__Task instructions__:
Use the essay on the minimum wage to answer these questions.
1. What does the essay say determines the minimum wage in each period of time?
2. Which businesses are damaged more by a minimum wage law, small or big ones?
3. In what two ways is labor demand said to be reduced?

__Selected extract__:
++++++++++

- 05/04/2013
- Posted by: essay
- Category: Free essays
Nowadays, the minimum wage affects the labor of low-wage employees. Recently, it was believed that the market is not able to establish “fair” prices for the work done. Consequently, the only way to solve this problem is to change the administrative structure of wages and redistribute the incomes.
Thus, this paper introduces the information on the minimum wage and its price controls. It analyzes costs and benefits to an economy of a minimum wage law, and provides the argument in support of minimum wage laws or against the use of minimum wage laws to improve standards of living based on the analysis.
To start with, the minimum wage is the legal rate in the form of the lowest hourly, daily, or monthly compensations established by the state that the employers have to pay to their employees. The meaning of the minimum wage is not always associated with the living wage. In each period of time, it is determined by the financial possibilities of the state, and thus periodically varies (nominally, it always increases).
This is a widespread fact that there are some costs and benefits to the national economy of a minimum wage law. Let us focus our attention on some of them.
Costs to the national economy of a minimum wage law:
Similarly to protectionism, the minimum wage reduces the competition in the labor market, impedes different firms in reducing the costs during economic downturns, resulting in different economic inefficiencies as well as poverty, unemployment, dysfunctions, and price rises as a whole;
Causes damage to small businesses rather than big ones;
Reduces a labor demand, either by reducing labor days or by job cuts;
Leads to price inflation since businesses seek to recoup the losses with the help of increasing the prices of the goods;
Encourages some employees at the expense of least productive ones;
May lead to the exclusion of some groups or individuals from the labor market;
Give no reasons for the poor in obtaining additional education that will give them a good opportunity to get a proper job.

++++++++++

__Input data__:
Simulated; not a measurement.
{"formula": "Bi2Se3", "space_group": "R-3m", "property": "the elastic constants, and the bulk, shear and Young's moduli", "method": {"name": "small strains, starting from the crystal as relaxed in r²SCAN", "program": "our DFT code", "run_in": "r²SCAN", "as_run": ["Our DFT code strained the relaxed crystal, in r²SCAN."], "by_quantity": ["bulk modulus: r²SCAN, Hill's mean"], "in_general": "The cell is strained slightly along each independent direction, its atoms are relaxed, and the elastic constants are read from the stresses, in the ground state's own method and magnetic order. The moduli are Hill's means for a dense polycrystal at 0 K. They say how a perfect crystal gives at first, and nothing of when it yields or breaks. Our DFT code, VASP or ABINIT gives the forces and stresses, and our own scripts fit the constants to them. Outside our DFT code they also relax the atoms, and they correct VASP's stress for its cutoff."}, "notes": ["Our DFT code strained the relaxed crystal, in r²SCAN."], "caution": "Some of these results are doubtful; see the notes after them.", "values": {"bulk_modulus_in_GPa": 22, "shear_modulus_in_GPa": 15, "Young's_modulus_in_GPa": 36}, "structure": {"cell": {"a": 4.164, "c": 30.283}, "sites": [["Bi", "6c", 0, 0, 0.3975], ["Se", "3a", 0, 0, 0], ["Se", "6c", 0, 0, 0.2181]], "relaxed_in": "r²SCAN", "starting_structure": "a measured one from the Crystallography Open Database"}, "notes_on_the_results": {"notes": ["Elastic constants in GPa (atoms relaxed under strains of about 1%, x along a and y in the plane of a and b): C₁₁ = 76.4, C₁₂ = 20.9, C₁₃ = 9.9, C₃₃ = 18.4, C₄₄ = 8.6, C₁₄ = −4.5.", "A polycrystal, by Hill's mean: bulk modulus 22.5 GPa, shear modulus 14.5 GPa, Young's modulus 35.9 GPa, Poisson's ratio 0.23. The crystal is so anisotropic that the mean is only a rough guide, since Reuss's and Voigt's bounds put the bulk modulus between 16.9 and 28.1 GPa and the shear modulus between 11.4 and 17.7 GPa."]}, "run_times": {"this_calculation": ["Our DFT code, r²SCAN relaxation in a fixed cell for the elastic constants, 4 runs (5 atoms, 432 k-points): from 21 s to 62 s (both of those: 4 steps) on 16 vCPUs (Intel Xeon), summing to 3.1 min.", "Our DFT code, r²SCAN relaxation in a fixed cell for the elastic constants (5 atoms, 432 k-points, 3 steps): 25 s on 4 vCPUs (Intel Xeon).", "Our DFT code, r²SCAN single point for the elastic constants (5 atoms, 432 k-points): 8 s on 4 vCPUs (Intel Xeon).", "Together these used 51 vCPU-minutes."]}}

++++++++++

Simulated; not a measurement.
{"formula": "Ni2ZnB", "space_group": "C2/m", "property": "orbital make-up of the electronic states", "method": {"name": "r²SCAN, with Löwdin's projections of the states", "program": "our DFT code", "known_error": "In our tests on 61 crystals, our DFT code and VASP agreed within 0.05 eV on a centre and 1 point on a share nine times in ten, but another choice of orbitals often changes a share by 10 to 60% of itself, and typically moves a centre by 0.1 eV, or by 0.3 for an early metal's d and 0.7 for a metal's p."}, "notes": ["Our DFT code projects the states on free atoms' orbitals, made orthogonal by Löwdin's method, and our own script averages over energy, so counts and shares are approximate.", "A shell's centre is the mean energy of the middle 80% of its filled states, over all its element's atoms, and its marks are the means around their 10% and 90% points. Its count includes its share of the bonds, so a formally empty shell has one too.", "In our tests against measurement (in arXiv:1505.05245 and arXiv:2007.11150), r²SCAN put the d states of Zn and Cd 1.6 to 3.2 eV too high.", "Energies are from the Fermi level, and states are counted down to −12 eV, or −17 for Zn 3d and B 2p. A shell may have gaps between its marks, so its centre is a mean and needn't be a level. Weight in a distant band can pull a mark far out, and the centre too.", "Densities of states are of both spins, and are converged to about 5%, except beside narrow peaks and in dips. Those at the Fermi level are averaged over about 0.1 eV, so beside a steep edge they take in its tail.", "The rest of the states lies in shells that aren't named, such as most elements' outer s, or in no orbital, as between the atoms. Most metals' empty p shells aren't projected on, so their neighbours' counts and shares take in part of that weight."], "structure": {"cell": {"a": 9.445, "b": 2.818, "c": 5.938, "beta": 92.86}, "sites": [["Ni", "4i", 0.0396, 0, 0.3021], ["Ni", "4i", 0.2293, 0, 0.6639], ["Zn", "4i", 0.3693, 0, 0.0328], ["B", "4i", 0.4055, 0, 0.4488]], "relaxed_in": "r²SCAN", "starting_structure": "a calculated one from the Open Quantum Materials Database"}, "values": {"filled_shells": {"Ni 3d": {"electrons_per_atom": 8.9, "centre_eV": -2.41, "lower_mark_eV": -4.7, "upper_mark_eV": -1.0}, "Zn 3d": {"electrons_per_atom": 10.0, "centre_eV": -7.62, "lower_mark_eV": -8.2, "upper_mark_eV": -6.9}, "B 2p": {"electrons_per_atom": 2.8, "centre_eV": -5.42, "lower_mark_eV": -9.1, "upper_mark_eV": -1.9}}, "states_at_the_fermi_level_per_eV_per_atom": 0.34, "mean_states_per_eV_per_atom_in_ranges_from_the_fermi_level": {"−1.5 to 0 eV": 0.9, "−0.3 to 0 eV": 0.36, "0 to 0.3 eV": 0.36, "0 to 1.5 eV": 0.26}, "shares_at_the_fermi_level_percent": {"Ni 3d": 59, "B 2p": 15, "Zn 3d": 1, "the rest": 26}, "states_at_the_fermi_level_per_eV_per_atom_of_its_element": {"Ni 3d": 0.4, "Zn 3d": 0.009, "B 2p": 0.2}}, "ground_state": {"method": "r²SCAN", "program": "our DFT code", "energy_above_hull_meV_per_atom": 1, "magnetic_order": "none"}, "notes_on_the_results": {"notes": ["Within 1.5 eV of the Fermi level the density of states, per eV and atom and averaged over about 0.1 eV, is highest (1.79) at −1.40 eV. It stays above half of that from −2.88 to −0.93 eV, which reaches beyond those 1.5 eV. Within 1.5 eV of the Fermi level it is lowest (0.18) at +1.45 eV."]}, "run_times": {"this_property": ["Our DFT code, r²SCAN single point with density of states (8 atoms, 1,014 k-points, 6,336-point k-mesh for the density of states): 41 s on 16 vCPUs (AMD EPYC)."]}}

++++++++++

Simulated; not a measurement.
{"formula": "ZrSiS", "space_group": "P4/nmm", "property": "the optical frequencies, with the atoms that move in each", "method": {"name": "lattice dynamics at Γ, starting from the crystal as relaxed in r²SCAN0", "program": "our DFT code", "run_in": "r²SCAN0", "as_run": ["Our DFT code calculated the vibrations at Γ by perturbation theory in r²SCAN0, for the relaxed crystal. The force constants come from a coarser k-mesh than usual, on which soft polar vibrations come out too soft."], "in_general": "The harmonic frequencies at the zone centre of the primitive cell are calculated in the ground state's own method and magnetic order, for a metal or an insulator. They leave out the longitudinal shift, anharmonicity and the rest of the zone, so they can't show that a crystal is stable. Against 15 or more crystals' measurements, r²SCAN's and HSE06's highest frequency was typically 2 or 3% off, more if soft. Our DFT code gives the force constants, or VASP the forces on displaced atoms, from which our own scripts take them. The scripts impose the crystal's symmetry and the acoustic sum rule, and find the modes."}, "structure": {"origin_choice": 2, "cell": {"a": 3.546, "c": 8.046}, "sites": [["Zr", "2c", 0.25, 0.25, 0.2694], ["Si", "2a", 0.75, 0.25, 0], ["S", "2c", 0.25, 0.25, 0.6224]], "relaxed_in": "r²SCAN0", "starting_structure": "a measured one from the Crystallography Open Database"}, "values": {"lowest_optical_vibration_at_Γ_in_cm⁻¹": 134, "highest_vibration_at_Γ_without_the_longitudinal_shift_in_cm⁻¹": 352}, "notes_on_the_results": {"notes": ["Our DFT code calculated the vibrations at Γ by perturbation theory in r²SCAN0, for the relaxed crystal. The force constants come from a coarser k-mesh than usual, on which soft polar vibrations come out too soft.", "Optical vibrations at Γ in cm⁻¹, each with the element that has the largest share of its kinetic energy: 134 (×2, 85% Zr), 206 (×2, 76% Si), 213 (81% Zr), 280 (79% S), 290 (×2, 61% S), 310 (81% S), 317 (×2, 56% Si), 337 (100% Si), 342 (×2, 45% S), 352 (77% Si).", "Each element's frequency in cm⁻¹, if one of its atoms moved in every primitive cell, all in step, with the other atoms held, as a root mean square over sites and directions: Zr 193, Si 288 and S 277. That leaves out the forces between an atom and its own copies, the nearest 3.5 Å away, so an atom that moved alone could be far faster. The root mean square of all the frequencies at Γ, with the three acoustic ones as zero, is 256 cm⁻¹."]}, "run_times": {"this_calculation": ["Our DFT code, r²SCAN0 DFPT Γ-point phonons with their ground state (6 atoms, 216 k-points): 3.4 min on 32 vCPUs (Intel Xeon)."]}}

++++++++++

__Final answer__:
1. The financial possibilities of the state.
2. Small businesses.
3. By reducing labor days or by job cuts.